What distinguishes the vibrant canvases that he produced that summer is the controlled passion that they exhibit. As a photograph taken of Sorolla painting the present work reveals, he painted direct onto the canvas (fig. 3). Describing his approach, Blanca Pons Sorolla comments: 'Sorolla saw, understood and painted Niños en la playa as a whole; He did no preliminary sketches. The colour, the light, the proportion of the figures, the depth and the breeze of the wind affected in equal measure the entire work. It is extraordinary that Sorolla could capture on canvas something as difficult as the spontaneity of the moment which unfolded before him and imbue it with the emotional charge he felt at the time.’ (unpublished notes from Blanca Pons-Sorolla, 2013). Other key works painted during the same few months, include Después del baño. La bata rosa (The Pink Robe, After the Bath), and La niña curiosa (The Curious Child) (fig. 4).

A common thread running through these works is their expression of the immutable truths that formed the bedrock of Sorolla’s aesthetic throughout his life: his implicit faith in the human condition, the constant source of hope and inspiration that he derived from his family, and the overriding importance to him of Spain, and the region of Valencia in particular.

Children had first started to populate Sorolla's work in the late 1890s. Their appearance was inspired in part by his nascent family: his daughters María and Elena were born in 1890 and 1895, his son Joaquín was born in 1892. But the increasing frequency with which they began to appear in his work also paralleled his own professional and material success. For just as formal recognition for his talents across Europe, in particular at the Paris Salon of 1895 and the Exposition Universelle of 1900, was followed by financial success in the series of major exhibitions in France, Germany, England and the USA during the subsequent decade, so the gritty Social Realist themes of his earlier years made way in his oils for images of people at leisure and children at play.

====================

Answer these questions from the text on Sorolla above.
1. According to Blanca Pons Sorolla, which work did he paint without preliminary sketches?
2. Which region of Spain was of particular importance to him?
3. In what year was his son Joaquín born?

* **DATA SECTION**:
====================

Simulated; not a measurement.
{"formula": "Rb2HfBr2F4", "space_group": "I4/mmm", "property": "refractive index and optical absorption", "method": {"name": "r²SCAN+rVV10 by independent particles, moved to HSE06's gap, without excitons, local fields, phonons or spin–orbit coupling", "program": "dft", "known_error": "In our tests on 54 crystals with direct gaps over 1.2 eV, it missed the refractive index measured below the gap by 3% on average, while Abbe numbers were about a quarter too high, and absorption near the edge was often only half the measured."}, "notes": ["The onsets rest on HSE06's gap, which is too narrow in such halides, and leave out excitons, which lower a real edge and so take back part of that error. In our tests on five, that gap lay from 1.5 eV under the measured edge of absorption to 0.3 above it.", "Coordinates of k are in the reciprocal axes of the conventional cell.", "The remaining notes are on the crystal's structure and ground state.", "The gap of a halide in r²SCAN+rVV10 is typically 25 to 35% too narrow, by our tests.", "With spin–orbit coupling a gap in r²SCAN+rVV10 is usually too narrow, so it needn't be nearer the real one than the gap without."], "caution": "Some of these results are doubtful; see the notes after them.", "values": {"refractive_index_at_long_wavelengths": 1.58, "electronic_permittivity": 2.48, "refractive_index_at_589_nm": 1.59, "refractive_index_at_589_nm_by_polarisation": {"across c": 1.56, "along c": 1.67}, "birefringence_at_long_wavelengths": 0.097, "birefringence_at_589_nm": 0.108, "abbe_number": 45, "onset_of_direct_absorption_at_1_per_μm_eV": 6.73, "onset_above_band_gap_eV": 0.0, "onset_of_direct_absorption_at_10_per_μm_eV": 6.75, "direct_absorption_at_589_nm_per_μm": 0, "efficiency_of_an_ideal_solar_cell_0.5_μm_thick_by_direct_absorption_percent": 0.0}, "structure": {"cell": {"a": 7.139, "c": 9.15}, "sites": [["Rb", "4d", 0, 0.5, 0.25], ["Hf", "2a", 0, 0, 0], ["Br", "4e", 0, 0, 0.2904], ["F", "8i", 0.2776, 0, 0]], "relaxed_in": "r²SCAN+rVV10", "starting_structure": "a calculated one, made by putting other elements into a structure from the Materials Project or the Crystallography Open Database and relaxing it with the learned potential PET-OMat"}, "ground_state": {"method": "r²SCAN+rVV10", "program": "dft", "energy_above_hull_meV_per_atom": 61, "magnetic_order": "none"}, "notes_on_the_results": {"notes": ["Every transition is moved up by 0.77 eV, which makes the least direct gap 6.73 eV, as in HSE06. That is also its band gap.", "The transition across r²SCAN+rVV10's least direct gap, at the zone-boundary point k = (0.5, 0, 0.5), is forbidden or nearly so: its Kane energy 2|p|²/m is under 0.01 eV. The first transition at that point whose mean Kane energy is 1 eV or more lies 0.07 eV higher. But absorption is strong just above that gap, so the transition across the least direct gap doesn't describe the edge.", "Up to 14 eV, the mean ε₂, smoothed by 0.1 eV, has 6 peaks, of which the lowest in energy and the most prominent are 3.2 at 6.9 eV, 2.6 at 7.9 eV, 3.3 at 9.1 eV and 2.2 at 11.2 eV.", "Spin–orbit coupling, which is left out, narrows the least direct gap by 0.12 eV, and may move the onsets by as much."]}, "run_times": {"this_property": ["HSE06 single point with band energies (9 atoms, 3×3×3 k-mesh, bands at 6 k-points): 9 s on 16 vCPUs (AMD EPYC).", "r²SCAN+rVV10 single point with independent-particle optics (9 atoms, 75 k-points, 94 bands, k·p interpolation between the k-points): 28 s on 4 vCPUs (AMD EPYC).", "r²SCAN+rVV10 single point with independent-particle optics (9 atoms, 75 k-points, 1 k-point for the optics, 32 empty bands): 16 s on 4 vCPUs (AMD EPYC).", "Together these used 5.3 vCPU-minutes."]}}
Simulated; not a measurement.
{"formula": "SrCa2BN3", "space_group": "P4/mmm", "property": "Seebeck coefficient against doping and temperature", "of": {"carriers": "holes"}, "method": {"name": "Boltzmann equation at a constant relaxation time, on HSE06's bands with spin–orbit coupling, as our own script fitted them to its levels and r²SCAN's", "program": "The DFT code and BoltzTraP2 26.3.1", "known_error": "In our tests on 16 doped crystals with gaps under 1 eV in r²SCAN, it missed 66 measured coefficients by 20 μV/K in the median, and nine in ten by under 70."}, "notes": ["BoltzTraP2 interpolated the bands from 130 k-points that symmetry leaves distinct, and misses further points near the edges by about 1 meV.", "Each mass is that of one parabolic band with as many holes and the same conductivity or Seebeck coefficient. Those are of the holes alone, and count the undoped crystal's own among them.", "While one sign of carrier conducts, the coefficient depends on how the relaxation time changes with energy, and not on its length. The second set of values has scattering in proportion to the density of states, which in doped crystals missed measurements by more, nearly always falling short, and sometimes had the wrong sign.", "The highest power factor is sought among the dopings of 10¹⁷ to 10²¹ per cm³ that give the coefficient the carriers' own sign, and leave the Fermi level within 0.5 eV of the gap.", "Doping only moves the Fermi level in the static crystal's bands, which is crude at 10²¹ per cm³. Phonon drag and polarons are left out, and whether the crystal can be so doped or so heated isn't calculated."], "caution": "Some of these results are doubtful; see the notes after them.", "values": {"net_doping_per_cm3": [1e+18, 1e+19, 1e+20, 1e+21], "seebeck_coefficient_microvolt_per_K": {"300 K": [542, 346, 167, 40], "600 K": [637, 440, 247, 77], "900 K": [443, 483, 290, 107]}, "seebeck_coefficient_with_scattering_by_density_of_states_microvolt_per_K": {"300 K": [492, 296, 119, 32], "600 K": [589, 395, 207, 59], "900 K": [-125, 425, 254, 81]}, "seebeck_coefficient_by_axis_microvolt_per_K": {"a": {"300 K": [542, 346, 167, 40], "600 K": [638, 440, 247, 77], "900 K": [525, 484, 290, 107]}, "c": {"300 K": [475, 279, 110, 29], "600 K": [362, 374, 189, 68], "900 K": [-694, -398, 235, 142]}}, "conductivity_over_relaxation_time_1e18_per_ohm_m_s": {"300 K": [0.036, 0.36, 3.4, 31], "600 K": [0.033, 0.33, 3.2, 30], "900 K": [0.042, 0.31, 3.1, 28]}, "conductivity_over_relaxation_time_by_axis_1e18_per_ohm_m_s": {"a": {"300 K": [0.054, 0.54, 5.0, 46], "600 K": [0.049, 0.49, 4.8, 44], "900 K": [0.058, 0.47, 4.6, 43]}, "c": {"300 K": [0.00014, 0.0013, 0.0088, 0.032], "600 K": [8.4e-05, 0.00072, 0.0062, 0.032], "900 K": [0.0083, 0.0014, 0.005, 0.035]}}, "undoped_seebeck_coefficient_microvolt_per_K": {"600 K": -229, "900 K": -147}, "undoped_seebeck_coefficient_with_scattering_by_density_of_states_microvolt_per_K": {"600 K": -689, "900 K": -469}, "undoped_seebeck_coefficient_by_axis_microvolt_per_K": {"a": {"600 K": -4, "900 K": 16}, "c": {"600 K": -847, "900 K": -604}}, "undoped_conductivity_over_relaxation_time_1e18_per_ohm_m_s": {"600 K": 0.0011, "900 K": 0.033}, "undoped_conductivity_over_relaxation_time_by_axis_1e18_per_ohm_m_s": {"a": {"600 K": 0.0012, "900 K": 0.036}, "c": {"600 K": 0.00089, "900 K": 0.026}}, "undoped_carriers_of_each_sign_per_cm3": {"600 K": 1.1e+16, "900 K": 3.5e+17}, "fermi_level_below_the_valence_band_top_eV": {"300 K": [-0.1, -0.04, 0.03, 0.22], "600 K": [-0.26, -0.14, -0.01, 0.21], "900 K": [-0.43, -0.26, -0.07, 0.2]}, "conductivity_mass_in_electron_masses": {"300 K": [0.78, 0.78, 0.84, 0.92], "600 K": [0.86, 0.86, 0.88, 0.95], "900 K": [0.9, 0.91, 0.91, 0.99]}, "seebeck_mass_in_electron_masses": {"300 K": [1.5, 1.5, 1.5, 1.4], "600 K": [1.5, 1.5, 1.5, 1.3], "900 K": [1.5, 1.5, 1.5, 1.3]}, "highest_power_factor_over_relaxation_time_1e10_W_per_m_K2_s": {"300 K": 10, "600 K": 25, "900 K": 38}, "doping_at_that_power_factor_per_cm3": {"300 K": 3e+20, "600 K": 3e+20, "900 K": 5e+20}, "seebeck_coefficient_at_that_power_factor_microvolt_per_K": {"300 K": 113, "600 K": 152, "900 K": 165}, "gap_of_these_bands_eV": 0.87}, "structure": {"cell": {"a": 3.679, "c": 8.175}, "sites": [["Sr", "1a", 0, 0, 0], ["Ca", "2h", 0.5, 0.5, 0.2771], ["B", "1b", 0, 0, 0.5], ["N", "1c", 0.5, 0.5, 0], ["N", "2g", 0, 0, 0.3351]], "relaxed_in": "r²SCAN", "starting_structure": "a calculated one, made by putting other elements into a structure from the Materials Project or the Crystallography Open Database and relaxing it with the learned potential PET-OMat"}, "ground_state": {"method": "r²SCAN", "program": "dft", "energy_above_hull_meV_per_atom": 44, "magnetic_order": "none"}, "notes_on_the_results": {"notes": ["The bands are r²SCAN's, corrected by a fit to HSE06's own levels at 63 k-points. Near the edges the fit misses a point that is left out of it by about 1 meV, on average.", "The bands have a gap of 0.87 eV, against a gap of 0.46 eV in r²SCAN with spin–orbit coupling.", "Within 0.3 eV of their top, the valence bands have maxima at Z (one valley) and at Z (one valley, 0.07 eV lower). Valleys with a barrier of under 15 meV between them count as one.", "The undoped crystal's own electrons and holes change the coefficient by 10 μV/K or more up to 10¹⁸ per cm³ at 900 K, and the second set's often at heavier doping and lower temperature too. Those values hang on the gap, and on giving electrons and holes the same relaxation time.", "The undoped values hang on the gap, and the coefficient above all on the assumption that electrons and holes have the same relaxation time. At 600 K they hold only for a perfect crystal, since a real one's defects can outnumber so few carriers. At 300 K the gap is too wide for the sums to give them.", "The values without an axis are for grains of all orientations side by side. It can conduct under 5% as well along c as it does at best, so the coefficient there is of little use, and a few carriers of the other sign can set it.", "The remaining notes are on the crystal's structure and ground state.", "In r²SCAN, a gap as narrow as this crystal's is often half the real one, or less."]}, "run_times": {"this_property": ["r²SCAN+SOC single point with band energies, 3 runs (7 atoms, 192 k-points): from 11 s (bands at 56 k-points) to 19 s (bands at 50 k-points) on 16 vCPUs (Intel Xeon), summing to 44 s.", "r²SCAN+SOC single point with band energies (7 atoms, 192 k-points, bands at 15 k-points): 10 s on 4 vCPUs (Intel Xeon).", "Gaussian-process model of a hybrid's correction to the bands, 3 runs: 1 to 2 s each on 4 vCPUs (AMD EPYC), summing to 4 s.", "HSE06+SOC single point with band energies, 2 runs (7 atoms, 64 k-points, light settings): 22 s (bands at 28 k-points) and 23 s (bands at 20 k-points) on 16 vCPUs (AMD EPYC).", "BoltzTraP2, band interpolation and Boltzmann transport (7 atoms, 5 bands, 130 irreducible k-points): 5 s on 4 vCPUs (AMD EPYC).", "BoltzTraP2, band interpolation and search for valleys (7 atoms, 5 bands, 130 irreducible k-points): 3 s on 4 vCPUs (AMD EPYC).", "Together these used 25 vCPU-minutes."]}}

in 181 other captures of guests on a site in Si, Ge or their alloys. In 703 more, in gaps under 2 eV, the median fall was 7%, though 38% of those rose.", "Where Cu has a partly filled d or f shell, its levels are less sure, since its starting structures and spins come from semilocal functionals, and a hybrid too can misplace such a shell. That near the conduction-band bottom, and at so high a charge, (−1/−2) may not lie in the gap at all, given the error of the correction for the cell's size.", "No starting structure put a second hole into the first one's distortion, so a state with two may lie lower than any here, which would deepen its level or add one.", "The level (+1/0) lies so near the valence-band top that the charge +1 may not be stable."]}, "run_times": ["HSE06 single point, with a search for lower states, in our DFT code, 2 runs (54 atoms): 9 to 10 s each on one H200.", "HSE06 relaxation, with a search for lower states, in our DFT code (54 atoms): 16 s on one H200.", "HSE06 band edges of the host in our DFT code (2 atoms): 5 s on 16 vCPUs (AMD EPYC).", "HSE06 relaxation, with a search for lower states, in our DFT code, 7 runs (54 atoms): 234 to 1,351 s each on 8 vCPUs (AMD EPYC, Intel Xeon).", "DD-RSH-CAM single point, with a search for lower states, in our DFT code, 2 runs (54 atoms): 13 to 24 s each on one H200.", "DD-RSH-CAM relaxation, with a search for lower states, in our DFT code (54 atoms): 18 s on one H200.", "DD-RSH-CAM band edges of the host in our DFT code (2 atoms): 8 s on 16 vCPUs (AMD EPYC).", "DD-RSH-CAM relaxation, with a search for lower states, in our DFT code, 7 runs (54 atoms): 406 to 1,993 s each on 8 vCPUs (AMD EPYC, Intel Xeon).", "HSE06 single point of a reference in our DFT code, 2 runs (1 to 2 atoms): 9 to 14 s each on 8 vCPUs (AMD EPYC).", "r²SCAN single point, with a search for lower states, in our DFT code, 4 runs (54 atoms): 36 to 163 s each on 8 vCPUs (AMD EPYC).", "r²SCAN single point of a reference in our DFT code, 2 runs (1 to 2 atoms): 3 to 4 s each on 8 vCPUs (AMD EPYC).", "G₀W₀ of the host in our DFT code (2 atoms): 16 s on 16 vCPUs (Intel Xeon).", "G₀W₀ of a doped supercell in our DFT code (54 atoms): 61 s on 16 vCPUs (Intel Xeon)."]}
0.008, 0, 0.035, 0.0087, 0.12, 0.0083], "Rh from the precursor alone, with no sink for its carbon": [0, 0, 0, 0, 0, 0.026, 0.028], "Rh from the precursor alone, if its residues can form solids, and its carbon graphite, with no barrier": [0, 0, 0, 0, 0, 0.029, 5.5], "still_changing_in_the_last_cycle": "100, 175 to 250, 300 to 425 and 475 to 650 °C", "C left in broken ligands by its first dose": [0.0085, 6.9, 8.9, 12, 12, 12, 9.8], "at_400_°C_where_the_cycles_give_no_growth": {"left_on_each_nm2": {"C2*": 6.0, "Al(C2H5)*": 3.4, "Al*": 3.3, "Al(CH2CHCH2)*": 1.0}, "most_limiting_step": "CHC* + H* → C2H2*, in the dose and purge of Al(C2H5)3. Its barrier on the bare face is 1.06 eV. Made ten times faster both ways, it raises the growth a few cycles later from 0.0056 to 0.038, the most of 20 tried that pile up no residue. Over the last 20 of 200 more cycles the mean growth is 0.56 with that haste, and 0.00041 without."}}, "RPBE": {"outcomes": {"50 to 650 °C": "no growth of RhAl, with solid C favoured"}, "°C": [100, 150, 200, 250, 300, 350, 400], "Rh in a cycle": [0, 0, 0, 0, 0, 0, 0], "Al in a cycle": [0, 0, 0, 0, 0, 0, 0], "Rh from the precursor alone, with no sink for its carbon": [0.032, 0, 0, 0, 0, 0.014, 0.012], "Rh from the precursor alone, if its residues can form solids, and its carbon graphite, with no barrier": [0.032, 0, 0, 0, 0, 0.25, 7.1], "still_changing_in_the_last_cycle": "325 to 350 and 475 to 650 °C", "C left in broken ligands by its first dose": [0.09, 6.6, 12, 12, 12, 12, 9.8], "at_400_°C_where_the_cycles_give_no_growth": {"left_on_each_nm2": {"C2*": 4.0, "Rh*": 1.9, "Al(C2H5)*": 0.094}, "most_limiting_step": "The face is still slowly filling with C, of which the doses remove less than they bring."}}, "rev-vdW-DF2, if every adsorbate crowds every other": {"50 to 300 °C": "no growth of RhAl, with solid C favoured", "325 °C": "self-limited growth, off the film's composition, with solid C favoured", "350 to 650 °C": "unlimited growth, off the film's composition, with solid C favoured"}}, "one_simulated_cycle": {"about": "Cycle 100 of rev-vdW-DF2's simulation at 400 °C, on each nm². Only the largest amounts are given.", "doses": [{"dose": "Rh(CH2CHCH2)(CO)2", "gases_given_off_less_taken_up": {"CO(g)": 0.096, "Rh(CH2CHCH2)(CO)2(g)": -0.048, "H2(g)": 0.047, "C2H2(g)": 0.03}, "left_after_its_purge": {"Al*": 12, "C2*": 5.7, "Al(C2H5)*": 4.4, "Al(CH2CHCH2)*": 0.26, "CH2CCH*": 0.2}, "change_in_solids": {"RhAl(s)": 0.079}}, {"dose": "Al(C2H5)3", "gases_given_off_less_taken_up": {"C2H4(g)": 0.19, "H2(g)": 0.1, "Al(C2H5)3(g)": -0.065, "C2H2(g)": 0.042}, "left_after_its_purge": {"Al*": 12, "C2*": 5.7, "Al(C2H5)*": 4.4, "Al(CH2CHCH2)*": 0.25, "CH2CCH*": 0.17}, "change_in_solids": {"RhAl(s)": -0.041}}]}, "simulated_window_up_to_400_°C": {"rev-vdW-DF2": "none", "r²SCAN+rVV10": "none", "optB88-vdW": "none", "RPBE": "none", "agreement": "No functional has one.", "rev-vdW-DF2, if every adsorbate crowds every other": "none"}}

====================

* **YOUR SOLUTION**:
1. Niños en la playa
2. Valencia
3. 1892